Keyless Entry Shutdown Controller

**Sinorm** · 04-07-2004, 06:30 PM

My car has keyless entry, and I thought it would be cool if the computer would start as soon as I unlocked the car, and turn off after I locked the car again. This way, the computer should be completely booted up by the time I have the car started, and it won't turn off even if the car is off, as long as I am still in the car. (So yes, you will need a power supply that can survive a crank).

The circuit I have designed works in conjunction with the shutdown controller here: http://home.comcast.net/~danielsoh/shutdown.htm

My circuit will activate the shutdown controller (turning on the car) as soon as the doors unlock. After the car is turned on, you can unlock and lock the doors at will, the computer will not turn off while the car is on. When you turn the car off, the computer will stay on until the doors are locked. After locking the doors, the shutdown controller will wait a set amount of time before turning your computer off (so you can go in the store real fast without having to restart your computer).

THIS CIRCUIT IS UNTESTED!!!! It should work, but I have not actually tried it out yet.

Depending on how your car is setup, getting to the lock and unlock wires could be somewhat difficult, but due to my cars aftermarket alarm, it shouldn't be hard.

You should be able to find a smaller Hex Schmitt Inverter so that you don't have to waste 5 inverters (or, find a larger one and combine this circuit with the shutdown controller's inverter).

If anyone sees anything I have missed, or has any comments, please share. Thanks.

EDIT: see below for revised version.

**Ricky327** · 04-07-2004, 08:04 PM

Ok heres what I can see wrong...but maybe you can explain why you did it that way.

The shutdown controller circuit already have a pontential divider (3K, 1K) at its VACC input, this accept 12V and reduce it to a level that the logic circuit can take.

On your diagram you are again reducing the VACC voltage down by the (100K, 47k with another 47K). By the time the shutdown controller receive the original VACC its gonna be too low to trigger it.

You are using 2x47K in parallel...no need unless you really want this resistor value.

Im not too sure why you are directly feeding back the output of the gate back to the other one. Your circuit input and output seems to be clashing.

**Sinorm** · 04-07-2004, 08:30 PM

You are correct about the voltage into the shutdown controller. I had forgotten about that aspect. The 47k resistor is there for the comparison between the unlock wire and the chip.

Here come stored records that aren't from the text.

crystal, method, remark, estimated E_Tauc [eV]
amorphous Ta2O5-TiO2-SiO2 (molar ratio 30.7:44.4:24.8), ML-r2SCAN with HSE06's shift, a learned potential made the glass; this method failed a lab check, 4.40
amorphous Te35La33In32, ML-r2SCAN with HSE06's shift, a learned potential made the glass; this method failed a lab check, 1.53
amorphous Se66Sb20In14, ML-r2SCAN with HSE06's shift, a learned potential made the glass; this method failed a lab check, 1.30
amorphous HfO2-Y2O3 (molar ratio 86.4:13.6), ML-r2SCAN with HSE06's shift, a learned potential made the glass; this method failed a lab check, 5.49
amorphous Te77Zr16In6Ga1, ML-r2SCAN with HSE06's shift, a learned potential made the glass; this method failed a lab check, 0.83
amorphous Si0.51Ti0.35Zr0.14O0.96N0.69, ML-r2SCAN with HSE06's shift, a learned potential made the glass; this method failed a lab check, 3.37
amorphous Se98Si2, ML-r2SCAN with HSE06's shift, a learned potential made the glass; this method failed a lab check, 1.49
amorphous Se51Ge26S23, ML-r2SCAN with HSE06's shift, a learned potential made the glass; this method failed a lab check, 1.90
amorphous Ti68Te32 oxide, ML-r2SCAN with HSE06's shift, a learned potential made the glass; this method failed a lab check, 3.68
amorphous SiO2-Ga2O3-Ta2O5 (molar ratio 58.2:25.5:16.3), ML-r2SCAN with HSE06's shift, a learned potential made the glass; this method failed a lab check, 5.16
amorphous ZrO2-SiO2-HfO2-PbO (molar ratio 39:22:22:17), ML-r2SCAN with HSE06's shift, a learned potential made the glass; this method failed a lab check, 4.53
amorphous Hf0.58Al0.42O0.52N0.85, ML-r2SCAN with HSE06's shift, a learned potential made the glass; this method failed a lab check, 3.39
amorphous Si0.69Al0.31O0.88N0.64, ML-r2SCAN with HSE06's shift, a learned potential made the glass; this method failed a lab check, 5.32
amorphous Hf79Zr21 oxynitride with 20% N, ML-r2SCAN with HSE06's shift, a learned potential made the glass; this method failed a lab check, 3.82
amorphous Si0.75Ta0.25O1.15N0.65, ML-r2SCAN with HSE06's shift, a learned potential made the glass; this method failed a lab check, 3.78
amorphous Al2O3-Ga2O3-BaO (molar ratio 48.2:30.4:21.4), ML-r2SCAN with HSE06's shift, a learned potential made the glass; this method failed a lab check, 4.44
amorphous ZrO2-SrO (molar ratio 62:38), ML-r2SCAN with HSE06's shift, a learned potential made the glass; this method failed a lab check, 5.26
amorphous Ta0.84La0.09B0.07O1.03N0.88, ML-r2SCAN with HSE06's shift, a learned potential made the glass; this method failed a lab check, 3.27
amorphous La2O3-Al2O3-TiO2-Y2O3 (molar ratio 38.3:28.7:26.1:7), ML-r2SCAN with HSE06's shift, a learned potential made the glass; this method failed a lab check, 4.80
amorphous Si0.81Al0.1Ba0.09O0.31N1.03, ML-r2SCAN with HSE06's shift, a learned potential made the glass; this method failed a lab check, 4.55
amorphous Zn61Ga26Ge8In5 oxide, ML-r2SCAN with HSE06's shift, a learned potential made the glass; this method failed a lab check, 2.61
amorphous Sb5S72Te23, ML-r2SCAN with HSE06's shift, a learned potential made the glass; this method failed a lab check, 1.16
amorphous HfO2-SrO-ZrO2 (molar ratio 65:24:11), ML-r2SCAN with HSE06's shift, a learned potential made the glass; this method failed a lab check, 5.47
amorphous Te35Se34Ge16Sb15, ML-r2SCAN with HSE06's shift, a learned potential made the glass; this method failed a lab check, 0.99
Hf2ZrAs2 (R-3m) by ML-r2SCAN+rVV10 -> formation energy -1.10 eV atom⁻¹
CaGeSn2Te4 (P4mm) by ML-r2SCAN meta-GGA -> electronic contribution to the dielectric constant from r2SCAN 31.4
CdSnF6 (R-3), Co on Sn's site by ML-HSE06 hybrid DFT (remark: further charges may be stable) -> (0/-) level relative to the valence band maximum 2.65 eV
P41212 TeO2(101) on Fm-3m AgCl(110) by ML-r2SCAN+rVV10 (remark: this method failed a lab check) -> W_sep 0.53 J/m2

Estimates, from a fitted model

Columns: ML-estimated bandgap [eV]; ML-estimated Debye temperature [kelvin]; ML-estimated linear thermal expansivity [10⁻⁶ K⁻¹]
Cu0.8Sr0.2O: 0.99 340 13.5
Ru₀.₅In₀.₅S₁.₉₅: 1.24 300 8.8
AsO8N4Cl (space group Pbcn): 3.47 230 28.4
Y₂ZnSe₄: 1.81 240 9.4
La2Cu2Te2O3 (space group I4/mmm): 1.13 250 15.0
Ba₀.₉Sr₀.₁Si₂: 1.24 300 12.3
Cs₀.₅Rb₀.₅Ca₂Nb₃O₁₀: 3.52 420 11.0
BaSi₁.₈Ti₀.₂O₅: 4.59 470 7.8
H₃₀Ru₂PtN₁₀Cl₁₀: 2.30 270 27.0
Ba₃NiPt₂O₉: 1.32 270 12.3
Co₀.₁₆Sn₀.₈₄O₂: 3.21 520 5.8
Zn₂GeSe₄: 2.11 250 9.9
BaLi₂SiS₄: 4.22 310 15.7
HgSnN₂: 0.87 290 5.9
Zr0.67Hf0.33O2: 5.15 540 6.7
Pr0.4Ca0.6C2 (space group C2/m): 1.86 320 13.0
Ni0.01Zn0.99O: 3.32 420 4.4
Zn₃Sn₄F₂₀: 6.44 300 24.5
cubic Tl₂HgS₄ (space group Fd3̄m): 1.47 150 16.0
Sb0.04As0.96F3 (space group R-3): 5.79 180 34.5
cubic Gd₂Y₃Co₃O₁₂ (space group Ia3̄d): 2.06 470 8.6
AsPOs: 0.96 470 6.7
Sr₃Sc₂Fe₂S₂O₅: 1.70 360 12.2
Cu₈GeTe₆: 0.62 210 14.7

Crystal & Theory & Remark & Result \\
\hline
NaTa0.25Sb0.75O3/KTa0.75Nb0.25O3 on LaAl0.75Y0.25O3(001) & an ML model of a dielectric-dependent hybrid+SOC & this method failed a lab check & valence band lineup (NaTa0.25Sb0.75O3 measured from KTa0.75Nb0.25O3) -0.58 eV \\
junction between KNbO3 and Ba0.5Sr0.5ZrO3 grown on LaScO3(001) & an ML model of a dielectric-dependent hybrid+SOC & this method failed a lab check & valence band lineup (KNbO3 measured from Ba0.5Sr0.5ZrO3) 0.58 eV \\
junction between KNbO3 and La0.5Bi0.5LuO3 grown on BaSn0.25Ti0.75O3(001) & an ML model of a dielectric-dependent hybrid+SOC & this method failed a lab check & valence band lineup (KNbO3 measured from La0.5Bi0.5LuO3) -0.93 eV \\
La0.5Bi0.5Al0.75Sc0.25O3/La0.5Y0.5ScO3 on GdScO3(001) & an ML model of a dielectric-dependent hybrid+SOC & this method failed a lab check & valence band lineup (La0.5Bi0.5Al0.75Sc0.25O3 measured from La0.5Y0.5ScO3) 0.26 eV \\
junction between Ba0.5Sr0.5HfO3 and Ba0.5Sr0.5ZrO3 grown on SrZr0.25Sn0.75O3(001) & an ML model of a dielectric-dependent hybrid+SOC & this method failed a lab check & valence band lineup (Ba0.5Sr0.5HfO3 measured from Ba0.5Sr0.5ZrO3) 0.00 eV \\
junction between KNb0.75Sb0.25O3 and PbTiO3 grown on SrSn0.75Ti0.25O3(001) & an ML model of a dielectric-dependent hybrid+SOC & this method failed a lab check & valence band lineup (KNb0.75Sb0.25O3 measured from PbTiO3) -1.20 eV \\
β-Al1.5Ga0.5O3/β-AlGaO3 on β-Ga2O3(001) & an ML model of a dielectric-dependent hybrid+SOC & this method failed a lab check & valence band lineup (β-Al1.5Ga0.5O3 measured from β-AlGaO3) -0.17 eV \\
junction between β-AlGaO3 and β-Al1.5Ga0.5O3 grown on β-Ga2O3(−201) & an ML model of a dielectric-dependent hybrid+SOC & this method failed a lab check & valence band lineup (β-AlGaO3 measured from β-Al1.5Ga0.5O3) 0.18 eV \\
junction between AgNbO3 and LaGa0.75In0.25O3 grown on K0.5Na0.5NbO3(001) & an ML model of a dielectric-dependent hybrid+SOC & this method failed a lab check & valence band lineup (AgNbO3 measured from LaGa0.75In0.25O3) 0.89 eV \\
junction between Na0.5Ag0.5NbO3 and SrSnO3 grown on SrTiO3(001) & an ML model of a dielectric-dependent hybrid+SOC & this method failed a lab check & valence band lineup (Na0.5Ag0.5NbO3 measured from SrSnO3) 1.45 eV \\
junction between PbSnO3 and NaNbO3 grown on SrZr0.5Hf0.5O3(001) & an ML model of a dielectric-dependent hybrid+SOC & this method failed a lab check & valence band lineup (PbSnO3 measured from NaNbO3) 0.23 eV \\
junction between SrSnO3 and BiAl0.5Sc0.5O3 grown on AgTaO3(001) & an ML model of a dielectric-dependent hybrid+SOC & this method failed a lab check & valence band lineup (SrSnO3 measured from BiAl0.5Sc0.5O3) -1.48 eV \\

formula	method	remark	predicted Tauc bandgap E_g [eV]
amorphous Al50Nb33Hf11Zr6 oxide	ML-r2SCAN with HSE06's shift	a learned potential made the glass; this method failed a lab check	4.40
61.1TiO2-33.7ZrO2-5.3Nb2O5 glass (mol%)	ML-r2SCAN with HSE06's shift	a learned potential made the glass; this method failed a lab check	4.13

The 100k resistor shouldn't have been there originally though (but is now needed because of a change I mention below). There is a problem though, because the chip only outputs 5v instead of 12v.

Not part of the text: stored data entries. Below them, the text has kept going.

Neural-network predictions for real and hypothetical materials:

Crystal, Space group, Theory, Largest phonon band gap [1/cm]
monoclinic Li₆Ca₃INCl₈, "C2/c, #15", ML-r2SCAN, 21
cubic LaPtBi, "F-43m, #216", ML-r2SCAN, 6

{"formula": "YMg4Rh2", "sg": "P42/mnm", "xc": "ML-r2SCAN", "estimated E_g [eV]": 0.0}
{"formula": "amorphous Ir35In36Sn29 oxide", "xc": "ML-r2SCAN+rVV10", "remark": "a learned potential made the glass", "per-atom formation energy [eV per atom]": -1.7}
{"formula": "LaInMo2O8", "sg": "P-3m1", "xc": "ML-r2SCAN+U", "enthalpy of formation [eV per atom]": -2.3}
{"formula": "oxovanadium(V) phosphate", "sg": "C2/m", "xc": "ML-r2SCAN+rVV10", "hole effective mass m_h* [m_e]": 3.1}
{"formula": "Mn3Se2S", "sg": "P-3m1", "xc": "ML-r2SCAN", "electronic contribution to the dielectric constant from r2SCAN": 8}
{"formula": "ScRh2Ge2", "sg": "I4/mmm", "case": "(001) facet", "xc": "ML-r2SCAN", "surface energy σ [J m-2]": 1.1}
{"formula": "amorphous Ge–Sr–O–N (25.7 at.% Ge, 16.5 at.% Sr, 37.6 at.% O and 20.2 at.% N)", "xc": "ML-r2SCAN", "remark": "a learned potential made the glass", "ΔE_form [eV per atom]": -1.9}
{"formula": "BTaO4", "sg": "P2/c", "case": "Si incorporated on the B sublattice", "xc": "an ML model of the study of a defect (r2SCAN, against HSE06's band edges)", "remark": "further charges may be stable", "E_f(defect) at E_F = (E_V + E_C)/2 for the most favorable chemical potentials [eV]": -0.2}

A fitted model's guesses for known or invented materials

Compound & Symmetry & Case & Theory & Remark & Result \\
\hline
cubic BaSe(100) on top of orthorhombic LaInO₃(100) & - & - & ML-r2SCAN+rVV10 & this method failed a lab check & ideal work of separation 0.76 J m⁻² \\
NaLiCu2O4 & Cm & - & ML-HSE06 with spin-orbit coupling where it matters, over all directions & - & electron band mass 0.98 m_e \\
orthorhombic BaPdS₂(010)/rhombohedral BaNiF₆(112̄0) interface & - & - & ML-r2SCAN+rVV10 with HSE06 band edges & - & valence band lineup (BaPdS₂ measured from BaNiF₆) 2.86 eV \\
CaCoGe₂O₆ & R3̄ & - & ML-r²SCAN & - & ΔHf -2.07 eV/atom \\
(100)-oriented La(OH)₂Cl surface & P2₁/m & from the bulk band edges & ML-HSE & - & valence band maximum below the vacuum level 7.91 eV \\
Ir₃W/a-ZrO₂, with 4.5 interfacial O atoms per nm² & - & - & ML-r²SCAN & a learned potential made the glass; this method failed a lab check & effective work function of the metal on the dielectric 5.03 eV \\
BaAg₂SiSe₂S₂ & C2 & - & ML-HSE & - & predicted band gap Eg 1.51 eV \\
Sc₅PbS₄ & Immm & - & ML-HSE & - & predicted band gap Eg 0.00 eV \\
tetragonal TlInSe₂(110) covered by cubic VN(100) & - & - & ML-r2SCAN+rVV10 with HSE06 band edges & this method failed a lab check & electron barrier height -0.01 eV \\
Sm₂Rh₃Ge₅ & Ibam & - & ML-r²SCAN & 4f levels left out & predicted band gap Eg 0.00 eV \\
Li₂Ti₆O₁₃ (lithium hexatitanate) & C2/m & Nb_Ti defect, in the growth limit that most favours this defect & ML-r2SCAN with HSE06 band edges & further charges may be stable & energy of defect formation with the Fermi level at the gap centre -0.67 eV \\
amorphous P61Si31Ir8 oxynitride with 39% N & - & - & ML-r2SCAN+rVV10 & a learned potential made the glass & E-modulus 111 GPa \\
Cd₃Ge₅Te₄Se₅ & C2/m & - & ML-r2SCAN+rVV10 & - & predicted band gap Eg 0.33 eV \\
(213̄0)-oriented Mo₃Se₄ surface & P6₃/m & - & ML-r²SCAN & - & vacuum work function 5.30 eV \\
Al3CrO6 & Im-3 & - & ML-r2SCAN+U and HSE06 & - & static dielectric constant 10.4 \\
(110)-oriented LiTbRhGa surface & F4̄3m & - & ML-r²SCAN & - & vacuum work function 3.28 eV \\
Ca₃Ag₄Ga₂ & Imm2 & - & ML-r²SCAN & - & modulus of elasticity in shear 20.2 GPa \\
LiBaLaF₆ & P3 & - & ML-HSE & - & ΔHf -3.79 eV/atom \\
monolayer Bi2Te3 on W(110) & - & - & ML-r2SCAN+rVV10 with HSE06 band edges & this method failed a lab check & electron barrier height -0.61 eV \\
Ra8Al3Sn9As4 & Cmmm & - & ML-r2SCAN+rVV10 & - & predicted band gap Eg 0.00 eV \\
MoO₂Cl₂ (molybdenum dichloride dioxide) & Cmc2₁ & - & ML-r²SCAN & - & static dielectric constant 6.05 \\
glassy aluminum sodium silicon oxide (Al₀.₄₉Na₀.₃Si₀.₂₁O₁.₃₀₅) & - & - & ML-r²SCAN & a learned potential made the glass & low-frequency dielectric constant 6.69 \\
Ra2SrY2Cu2PtO10 & C2/m & - & ML-r²SCAN & without LO-TO splitting & highest optical phonon frequency at Γ 642 cm^-1 \\
Rb2Pb3N10 & Pnma & Pb vacancy & ML-r2SCAN with HSE06 band edges & further charges may be stable & charge-state transition level (0/1-) referenced to the VBM 0.64 eV \\
K₃Sc₃ZrTe₈ & R3̄m & K interstitial migration, ion charge: 2, path: the easiest & ML-r2SCAN on a learned potential's paths & - & diffusion barrier 0.46 eV \\
Ca₁₂Al₁₄O₃₃ (C12A7) & Pca2₁ & - & ML-PBE0 & - & static dielectric constant 8.1 \\
crystalline HfTl/a-ZrO₂ & - & - & ML-r²SCAN & a learned potential made the glass & unrelaxed work of separation 2.91 J m⁻² \\
(001)-oriented LiTa₃Os₄ surface & I4₁/amd & - & ML-r²SCAN & - & vacuum work function 3.69 eV \\
CuAu(101)/PdCoO₂(011̄2) (delafossite type) stack & - & - & ML-r2SCAN+rVV10 & this method failed a lab check & ideal work of separation 1.74 J m⁻² \\
Ru (ruthenium) & P6₃/mmc & strontium dissolved at low concentration & ML-r²SCAN & - & dissolution energy from the elemental solute 4.83 eV \\
Cs5Mn5I9Cl6 & C2/c & - & ML-r2SCAN+rVV10 & - & predicted band gap Eg 3.10 eV \\
La₂GeF₂ & P3̄m1 & - & ML-HSE & - & ε∞ 10.3 \\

The resistors on the shutdown controller will need to be changed from 3k and 1k to 1k and 1M respectivly. That will allow plenty of voltage to be dropped to trigger the chip. Due to the change in the resistors on the shutdown controller, I will keep the 100k resistor on Vacc (although it was incorrect in the 1st revision) to bring the voltage down to 5v.

I forgot the mention the other flaw you pointed out in my original post. While there appears to be a wire shorting out the 2 outputs on the chip, notice there is not a square there. In the real implementation, you would need to use a wire or something along those lines to pass over the other connection without touching it. I just found a better way to draw that part of the schematic, and have changed it on the revised version.